COBWEB CORNERS: Questions of ‘Mr. Conductor’
By Mel McFarland
In the old days a passenger train had several conductors, one of them just for the Pullman sleeping cars. The Colorado Midland would have one or two Pullman cars carrying maybe 20 passengers.
With passengers often easterners, taking their first trip into the West, the conductor served as an "answer man." The temperament of these men was of primary importance. They might field some pretty unusual questions; as a cog conductor myself, I know I do!
On a trip west from Colorado City, a conductor had a spot in a far corner of the car where he had just dozed off when a touch on his shoulder raised him. It was a very nervous lady. "Say, Mr. Conductor, my ticket says that I am to have 200 pounds of baggage and my trunk does not weigh more than 125. What am I to do about it?"

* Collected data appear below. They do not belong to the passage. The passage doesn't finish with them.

First-principles data

ωB97M-V//ωB97X-D3(BJ) predicts that the gas-phase dissociative electron attachment e⁻ + guan → (CH3)2NC(N)NCH(CH3)2⁻ + iPr (parent molecule: the neutral radical of the N,N'-diisopropyl-2-dimethylamidoguanidinato ligand) (remark: not checked against measurements) has a thermochemical threshold at 0 K of 1.17 eV.
PBE0-D3(BJ)//ωB97X-D3(BJ) predicts that the electron-induced dipolar dissociation of gaseous LaCl₂Br into Cl⁻ and LaClBr⁺ (remark: not checked against measurements) has a thermochemical threshold at 0 K of 7.66 eV.
B2GP-PLYP-D3(BJ)//ωB97X-D3(BJ) gives the gas-phase dissociative electron attachment e⁻ + SnClI → SnCl + I⁻ (remark: not checked against measurements) a thermochemical threshold at 0 K of -0.14 eV.
r²SCAN-D4//ωB97X-D3(BJ) predicts that the gas-phase dissociative electron attachment e⁻ + InF3(SMe2) → InF2(SMe2) + F⁻ (remark: not checked against measurements) has a thermochemical threshold at 0 K of 1.34 eV.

DFT results

aqueous-phase Si(OSiH3)3-SiH3, initial state, bond at the dash not yet attacked; ωB97M-V/SMD//B3LYP-D4; Si-Si Wiberg bond order (bond to the leaving group) 0.92; intrinsic atomic orbital partial charge on the central silicon atom 1.52 e; intrinsic atomic orbital (IAO) charge of the departing silicon 0.35 e; HOMO energy -10.285 eV; LUMO level (possibly a diffuse orbital) 0.799 eV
First-principles data

Calculations on a CsGaSCl2(100) slab (Immm) with r2SCAN meta-GGA yield a specific surface energy of 0.1 J/m2.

Calculated properties

Cu2La, (110)-oriented film, about 13 Å thick, with Au for the outermost Cu
functional: r2SCAN
density of states within about 0.2 eV of the Fermi level: 0.673 states/eV per atom

(110)-oriented AlRu2Ta3 surface (space group P4/mmm), 8.4 Å film
functional: HSE12s+SOC
density of states within about 0.2 eV of the Fermi level: 0.472 states/eV per atom

(001)-oriented elemental rubidium surface (space group I4/mmm), 16.0 Å film
functional: WC
remark: doubtful
density of states within about 0.2 eV of the Fermi level: 0.887 states/eV per atom

SnRu2Mg2, (100)-oriented film, about 10 Å thick (on the ordered crystal's own axes), with Cd for the outermost Mg
functional: r2SCAN
remark: doubtful: the cells may be in different spin or electronic states, so their differences needn't come from the stated change
density of states within about 0.2 eV of the Fermi level: 0.606 states/eV per atom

"Madam'" replied the accommodating conductor, "we will be arriving at Cascade in a few minutes and you can gather 75 pounds of stone to fill it up."
On another trip, a conductor had been continually answering questions as the train traversed the Continental Divide, the Frying Pan River and Aspen (which was just a mining town a hundred years ago). As the train approached the station for Glenwood Springs, a female passenger spotted a coaling facility just outside town. The area was quite smoky and there were many railroad cars in the area. "Mr. Conductor, what is that and what is all that coal for?"
"Madam, you are going to Glenwood for the hot waters, are you not?" He quickly shot back. "This is where they heat the water!"
A few days later, his boss heard from the manager of the pools at Glenwood that this passenger had shared the answer with him. Perhaps this conductor should rethink some of his answers!
On Pikes Peak I get odd questions, which make me have to think. A couple of recent "good" ones are: "Why are there no pine cones up here?" "Does the train stop at the toll gate?" And "Do the people who drive up the mountain come up to the same top?"